Backup with VMware Velero

    +
    How-to backup your Operator and Couchbase clusters against deletion.

    Tutorials are accurate at the time of writing but rely heavily on third party software. Tutorials are provided to demonstrate how a particular problem may be solved. Use of third party software is not supported by Couchbase. For further help in the event of a problem, contact the relevant software maintainer.

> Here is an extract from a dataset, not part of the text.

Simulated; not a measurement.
{"formula": "Y6Zn5", "space_group": "Immm", "property": "relaxed structure and formation energy", "method": {"name": "r²SCAN", "program": "dft", "known_error": "On alloys and other crystals with few anions or none in our tests, it missed measured formation enthalpies by 0.05 eV per atom and volumes by 1.5% on average. Its competing phases and elements may have used any of our builds. Put on one zero, their energies agreed within 0.13 meV per atom in nine of ten, but about one magnetic run in fifty ended in another state."}, "notes": ["A learned potential took the relaxation's first steps, and DFT finished it. No distortion of lower symmetry was looked for, except any that an order of spins or orbitals brings, so the crystal may be unstable against one.", "The hull is built from a list of measured and predicted phases of these elements, in the same method. Most of those were relaxed by a learned potential and then loosely by DFT, which in a few left the potential's cell as it was.", "In our tests the cohesive energies of 22 transition metals missed by 0.4 eV per atom on average, and a compound carries its elements' errors in proportion.", "The states at the Fermi level are averaged over about 0.1 eV.", "A label such as Y1 counts that element's sites, in the structure's order.", "The formation energy is relative to hcp Y (ferromagnetic in r²SCAN, unlike the real metal; the moments lower that metal by about 40 meV per Y atom) and hcp Zn.", "Our list of phases has no other structure of this formula, so none was compared."], "caution": "Some of these results are doubtful; see the notes after them.", "structure": {"cell": {"a": 4.986, "b": 7.148, "c": 14.93}, "sites": [["Y", "4g", 0, 0.2506, 0], ["Y", "8l", 0, 0.2476, 0.3364], ["Zn", "2b", 0, 0.5, 0.5], ["Zn", "4i", 0, 0, 0.1698], ["Zn", "4j", 0.5, 0, 0.3281]], "relaxed_in": "r²SCAN", "before_relaxation": {"source": "a calculated one from the Alexandria database", "space_group": "Immm", "cell": {"a": 5.021, "b": 7.159, "c": 15.002}, "sites": [["Y", "4g", 0, 0.2509, 0], ["Y", "8l", 0, 0.2477, 0.3361], ["Zn", "2b", 0, 0.5, 0.5], ["Zn", "4i", 0, 0, 0.1688], ["Zn", "4j", 0.5, 0, 0.3282]]}}, "values": {"formation_energy_eV_per_atom": -0.285, "energy_above_hull_meV_per_atom": 69, "cohesive_energy_eV_per_atom": 3.2, "band_gap_eV": 0.0, "states_at_fermi_level_per_eV_per_atom": 1.08, "unenhanced_sommerfeld_coefficient_mJ_per_K2_per_mol_of_atoms": 2.55, "density_g_per_cm3": 5.37, "volume_Å3_per_atom": 24.19, "magnetic_order": "ferromagnetic", "kind_of_order_is_decided_in_this_method": false, "net_moment_μB_per_formula_unit": 0.33, "dimensions_of_bonding": 3, "is_polar": false, "nearest_neighbours_Å": {"Y–Zn": 3.04}, "neighbours": {"Y1": "6 Zn (2 at 3.07, 2 at 3.10 and 2 at 3.13 Å) and 6 Y (4 at 3.49, 1 at 3.57 and 1 at 3.58 Å)", "Y2": "7 Zn at 3.04 to 3.08 Å and 6 Y at 3.49 to 3.61 Å", "Zn1": "8 Y (4 at 3.04 and 4 at 3.07 Å) [cube]", "Zn2": "8 Y (2 at 3.05, 4 at 3.08 and 2 at 3.10 Å)", "Zn3": "8 Y (2 at 3.05, 4 at 3.06 and 2 at 3.13 Å)"}, "shortest_distances_of_other_pairs_Å": {"Zn–Zn": 3.44}, "lowest_mixture_of_other_formulas": [{"formula": "YZn", "space_group": "Pm-3m", "share_of_atoms": 0.727, "formation_energy_eV_per_atom": -0.385, "structure_is_from": "the Materials Project"}, {"formula": "Y2Zn", "space_group": "Pnma", "share_of_atoms": 0.273, "formation_energy_eV_per_atom": -0.273, "structure_is_from": "OQMD"}], "energy_above_that_mixture_meV_per_atom": 69}, "notes_on_the_results": {"notes": ["Its moments are too faint for the states to be ranked, so the kind of order isn't decided.", "The relaxed crystal is itself among the listed phases, one from Alexandria.", "DFT often gives a metal weak moments that the real one lacks, so this one's may not be real."]}, "run_times": {"relaxation_and_ground_state": ["The learned potential PET-MAD, first guess at the structure, which DFT may not use (11 atoms): 9 s on 4 vCPUs (AMD EPYC).", "r²SCAN single point, 9 runs (11 atoms): from 11 s (135 k-points, light settings) to 77 s (128 k-points, spin-polarised, light settings) on 4 vCPUs (Intel Xeon), summing to 7.3 min.", "r²SCAN single point, 3 runs (spin-polarised): from 19 s (11 atoms, 320 k-points) to 27 s (22 atoms, 64 k-points, light settings) on 16 vCPUs, summing to 72 s.", "r²SCAN relaxation, 2 runs (11 atoms, 144 k-points, spin-polarised, 5 steps): 15 to 46 s each on 16 vCPUs.", "r²SCAN single point with band energies (11 atoms, 320 k-points, bands at 162 k-points, spin-polarised): 25 s on 16 vCPUs (AMD EPYC).", "Together these used 72 vCPU-minutes."]}}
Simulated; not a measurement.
{"formula": "U2Ru3Be", "space_group": "R-3m", "property": "orbital make-up of the electronic states", "method": {"name": "r²SCAN, with Löwdin's projections of the states", "program": "our DFT code", "known_error": "In our tests on 61 crystals, our DFT code and VASP agreed within 0.05 eV on a centre and 1 point on a share nine times in ten, but another choice of orbitals often changes a share by 10 to 60% of itself, and typically moves a centre by 0.1 eV, or by 0.3 for an early metal's d and 0.7 for a metal's p."}, "notes": ["Our DFT code projects the states on free atoms' orbitals, made orthogonal by Löwdin's method, and our own script averages over energy, so counts and shares are approximate.", "A shell's centre is the mean energy of the middle 80% of its filled states, over all its element's atoms, and its marks are the means around their 10% and 90% points. Its count includes its share of the bonds, so a formally empty shell has one too.", "Energies are from the Fermi level, and states are counted down to −12 eV, or −17 for U 6d. A shell may have gaps between its marks, so its centre is a mean and needn't be a level. Weight in a distant band can pull a mark far out, and the centre too.", "In reality the 5f states of U are much changed by spin–orbit coupling and by correlation, which are left out, so their figures are only a rough guide.", "Densities of states are of both spins, and are converged to about 5%, except beside narrow peaks and in dips. Those at the Fermi level are averaged over about 0.1 eV, so beside a steep edge they take in its tail.", "The rest of the states lies in shells that aren't named, such as most elements' outer s, or in no orbital, as between the atoms. Most metals' empty p shells aren't projected on, so their neighbours' counts and shares take in part of that weight.", "The d shell of U is wide enough to take in part of the neighbours' states, so its weight in the filled states and at the Fermi level can be too high.", "The remaining notes are on the crystal's structure and ground state.", "A partly filled 5f shell has several states in r²SCAN, and a calculation can end in one that is up to 0.1 eV per atom above the lowest, with another gap and another ranking of the magnetic orders. In our tests, r²SCAN's volumes for metals with moments on uranium ran from 4% too small to 7% too large.", "DFT can miss strong correlation in the 5f bands of uranium, so the real states at the Fermi level may be quite different.", "r²SCAN can give a metal moments that are too large, or that the real one lacks, and can choose the wrong order."], "caution": "The crystal's structure or ground state is in some doubt; see the notes after the results.", "structure": {"cell": {"a": 5.531, "c": 10.744}, "sites": [["U", "6c", 0, 0, 0.3695], ["Ru", "9d", 0.5, 0, 0.5], ["Be", "3a", 0, 0, 0]], "relaxed_in": "r²SCAN", "starting_structure": "a calculated one from the Alexandria database"}, "values": {"filled_shells": {"U 6d": {"electrons_per_atom": 2.8, "centre_eV": -2.97, "lower_mark_eV": -4.9, "upper_mark_eV": -0.7}, "U 5f": {"electrons_per_atom": 2.9, "centre_eV": -1.17, "lower_mark_eV": -3.1, "upper_mark_eV": -0.2}, "Ru 4d": {"electrons_per_atom": 7.1, "centre_eV": -2.6, "lower_mark_eV": -4.5, "upper_mark_eV": -0.8}}, "states_at_the_fermi_level_per_eV_per_atom": 0.99, "mean_states_per_eV_per_atom_in_ranges_from_the_fermi_level": {"−1.5 to 0 eV": 1.2, "−0.3 to 0 eV": 1.18, "0 to 0.3 eV": 1.03, "0 to 1.5 eV": 1.67}, "shares_at_the_fermi_level_percent": {"U 5f": 60, "Ru 4d": 20, "U 6d": 12, "the rest": 9}, "states_at_the_fermi_level_per_eV_per_atom_of_its_element": {"U 6d": 0.35, "U 5f": 1.77, "Ru 4d": 0.39}}, "ground_state": {"method": "r²SCAN", "program": "our DFT code", "energy_above_hull_meV_per_atom": 16, "magnetic_order": "ferromagnetic"}, "notes_on_the_results": {"notes": ["Within 1.5 eV of the Fermi level the density of states, per eV and atom and averaged over about 0.1 eV, is highest (2.86) at the upper end of that range. Within 1.5 eV of the Fermi level it is lowest (0.99) at the Fermi level.", "The remaining notes are on the crystal's structure and ground state.", "The ground state's moments on uranium are the spins alone, without the orbital moments that spin–orbit coupling brings. The real moments on uranium, and their order, may be quite different, and in many such metals they vanish."]}, "run_times": {"this_property": ["Our DFT code, r²SCAN single point with density of states (6 atoms, 8×8×8 k-mesh, 15×15×15 k-mesh for the density of states, spin-polarised): 17 s on 16 vCPUs (AMD EPYC)."]}}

    Velero is a full system backup and restore tool. Unlike a Couchbase backup — that is only concerned with data and requires duplication — Velero allows an almost instantaneous backup of your data and Kubernetes resources. It achieves this by combining volume snapshots with resource archival to an external bucket.

    This tutorial will step through a procedure to backup a Couchbase cluster, simulate a disaster and how to successfully recover.

    Use of Velero backup will only work with Operator version 2.0.0 or greater.

    Installing Velero

    Velero is a stand-alone binary that can be downloaded from their website. This tutorial was tested using Velero version 1.2.0, using the Google Kubernetes Engine (GKE).

    It is important to correctly configure Velero so that it has the ability to perform volume snapshots. A list of providers are provided in the Velero support matrix.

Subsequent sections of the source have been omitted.